Apple CEO Tim Cook told a group of students in Italy last week what it takes to get and keep a job with the Cupertino tech giant.
Cook said Apple seeks out candidates with four shared skillsets that help employees — and the company — succeed.
Apple looks for 4 main skills in prospective employees
Cook made his remarks in Naples during his visit to the University of Naples Federico II, where he attended commencement, received an honorary Master’s degree in innovation and took part in a Q&A session with students.
What are the four magical traits or skills, as reported by CNBC and other media outlets? Here they are in the order Cook described them:
- The ability to collaborate
“It’s been a very good formula for us,” Cook said. “It’s not like somebody goes in a corner or closet and figures out [how to build technology] by themselves.”
Collaboration is crucial, Cook said, because it combines the other three skillsets.
“We look for… the fundamental feeling that if I share my idea with you, that that idea will grow and get bigger and get better,” he said. “And that [collaborative] process is how Apple creates products.”
Ask questions ‘like a kid would do’
He added that launching new products and improving existing ones depends on teamwork, which lends itself to creativity and curiosity.

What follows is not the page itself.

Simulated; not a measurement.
{"formula": "CaMgSi2O6", "space_group": "C2/c", "property": "the elastic constants, and the bulk, shear and Young's moduli", "method": {"name": "small strains, starting from the crystal as relaxed in optB88-vdW", "program": "VASP 6.6.1", "run_in": "optB88-vdW", "as_run": ["VASP strained the relaxed crystal, in optB88-vdW."], "in_general": "The cell is strained slightly along each independent direction, its atoms are relaxed, and the elastic constants are read from the stresses, in the ground state's own method and magnetic order. The moduli are Hill's means for a dense polycrystal at 0 K. They say how a perfect crystal gives at first, and nothing of when it yields or breaks. Our DFT code, VASP or ABINIT gives the forces and stresses, and our own scripts fit the constants to them. Outside our DFT code they also relax the atoms, and they correct VASP's stress for its cutoff."}, "notes": ["VASP strained the relaxed crystal, in optB88-vdW."], "structure": {"cell": {"a": 9.805, "b": 8.923, "c": 5.282, "beta": 105.74}, "sites": [["Ca", "4e", 0, 0.198, 0.25], ["Mg", "4e", 0, 0.5913, 0.25], ["Si", "8f", 0.2136, 0.0943, 0.7698], ["O", "8f", 0.1153, 0.4115, 0.1421], ["O", "8f", 0.1378, 0.2514, 0.6762], ["O", "8f", 0.1484, 0.02, 0.0062]], "relaxed_in": "optB88-vdW", "starting_structure": "a measured one from the Crystallography Open Database"}, "values": {"bulk_modulus_in_GPa": 113, "shear_modulus_in_GPa": 70, "Young's_modulus_in_GPa": 175}, "notes_on_the_results": {"notes": ["Elastic constants in GPa (atoms relaxed under strains of about 1%, x along a and y in the plane of a and b): C₁₁ = 210, C₁₂ = 74.3, C₁₃ = 58.5, C₂₂ = 176, C₂₃ = 63.0, C₃₃ = 264, C₄₄ = 79.6, C₅₅ = 55.5, C₆₆ = 74.9, C₁₅ = 18.7, C₂₅ = 9.6, C₃₅ = 20.9, C₄₆ = 4.5.", "A polycrystal, by Hill's mean: bulk modulus 113 GPa, shear modulus 70.3 GPa, Young's modulus 175 GPa, Poisson's ratio 0.24."]}, "run_times": {"this_calculation": ["The learned potential PET-OMat, finite-difference Hessian to precondition DFT's relaxation, 9 runs (20 atoms): 12 to 17 s each on 4 vCPUs (AMD EPYC), summing to 2.1 min.", "VASP, optB88-vdW relaxation in a fixed cell for the elastic constants, 9 runs (20 atoms, 90 k-points): from 2.5 min (2 steps) to 7.6 min (3 steps) on 32 vCPUs, summing to 45 min.", "Together these used 24 vCPU-hours."]}}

“We look for people that think different — that can look at a problem and not be caught up in the dogma of how that problem has always been [solved],” he said. “It’s a cliché, but there are no dumb questions. It’s amazing when somebody starts to ask questions as a kid would do.”

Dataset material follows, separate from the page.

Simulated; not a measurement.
{"formula": "VWFe2", "space_group": "P4/mmm", "property": "orbital make-up of the electronic states", "method": {"name": "r²SCAN, with Löwdin's projections of the states", "program": "our DFT code", "known_error": "In our tests on 61 crystals, our DFT code and VASP agreed within 0.05 eV on a centre and 1 point on a share nine times in ten, but another choice of orbitals often changes a share by 10 to 60% of itself, and typically moves a centre by 0.1 eV, or by 0.3 for an early metal's d and 0.7 for a metal's p."}, "notes": ["Our DFT code projects the states on free atoms' orbitals, made orthogonal by Löwdin's method, and our own script averages over energy, so counts and shares are approximate.", "A shell's centre is the mean energy of the middle 80% of its filled states, over all its element's atoms, and its marks are the means around their 10% and 90% points. Its count includes its share of the bonds, so a formally empty shell has one too.", "Energies are from the Fermi level, and states are counted down to −12 eV, or −17 for V 3d and W 5d. A shell may have gaps between its marks, so its centre is a mean and needn't be a level. Weight in a distant band can pull a mark far out, and the centre too.", "Densities of states are of both spins, and are converged to about 5%, except beside narrow peaks and in dips. Those at the Fermi level are averaged over about 0.1 eV, so beside a steep edge they take in its tail.", "The rest of the states lies in shells that aren't named, such as most elements' outer s, or in no orbital, as between the atoms. Most metals' empty p shells aren't projected on, so their neighbours' counts and shares take in part of that weight.", "These states are calculated without spin–orbit coupling, which would split W 5d.", "The remaining notes are on the crystal's structure and ground state.", "r²SCAN puts the magnetic metals Cr, Fe and Co too low in energy beside many of their compounds, so one that has been made can seem unstable, most of all where that element is among its competing phases.", "r²SCAN can give a metal moments that are too large, or that the real one lacks, and can choose the wrong order."], "values": {"filled_shells": {"V 3d": {"electrons_per_atom": 3.9, "centre_eV": -2.23, "lower_mark_eV": -4.3, "upper_mark_eV": -0.6}, "W 5d": {"electrons_per_atom": 5.1, "centre_eV": -2.68, "lower_mark_eV": -5.0, "upper_mark_eV": -0.5}, "Fe 3d": {"electrons_per_atom": 6.7, "centre_eV": -2.8, "lower_mark_eV": -4.5, "upper_mark_eV": -0.9}}, "states_at_the_fermi_level_per_eV_per_atom": 0.79, "mean_states_per_eV_per_atom_in_ranges_from_the_fermi_level": {"−1.5 to 0 eV": 1.05, "−0.3 to 0 eV": 0.83, "0 to 0.3 eV": 0.54, "0 to 1.5 eV": 0.96}, "shares_at_the_fermi_level_percent": {"Fe 3d": 38, "W 5d": 26, "V 3d": 25, "the rest": 11}, "states_at_the_fermi_level_per_eV_per_atom_of_its_element": {"V 3d": 0.8, "W 5d": 0.82, "Fe 3d": 0.61}}, "structure": {"cell": {"a": 2.961, "c": 5.995}, "sites": [["V", "1a", 0, 0, 0], ["W", "1b", 0, 0, 0.5], ["Fe", "2h", 0.5, 0.5, 0.2355]], "relaxed_in": "r²SCAN", "starting_structure": "a calculated one from the Alexandria database"}, "ground_state": {"method": "r²SCAN", "program": "our DFT code", "energy_above_hull_meV_per_atom": 198, "magnetic_order": "ferrimagnetic"}, "notes_on_the_results": {"notes": ["Within 1.5 eV of the Fermi level the density of states, per eV and atom and averaged over about 0.1 eV, is highest (1.39) at −1.20 eV. Within 1.5 eV of the Fermi level it is lowest (0.42) at +0.25 eV."]}, "run_times": {"this_property": ["Our DFT code, r²SCAN single point with density of states (4 atoms, 864 k-points, 5,324-point k-mesh for the density of states, spin-polarised): 60 s on 4 vCPUs (AMD EPYC)."]}}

And yet questions remain about Apple’s culture and work environment.
“But whether Apple’s hiring tactics consistently ensure a positive working environment is up for debate. This year, the company dropped off Comparably’s annual list of global companies with the best workplace culture. It also received a ‘C’ rating for office culture, despite ranking at No. 14 last year,” CNBC said.
It also noted Apple fell 25 places — from 31 to 56 — on the annual ranking of best places to work in the U.S. from Glassdoor, and receives plenty of negative employee reviews about high stress, crazy schedules and bad work-life balance.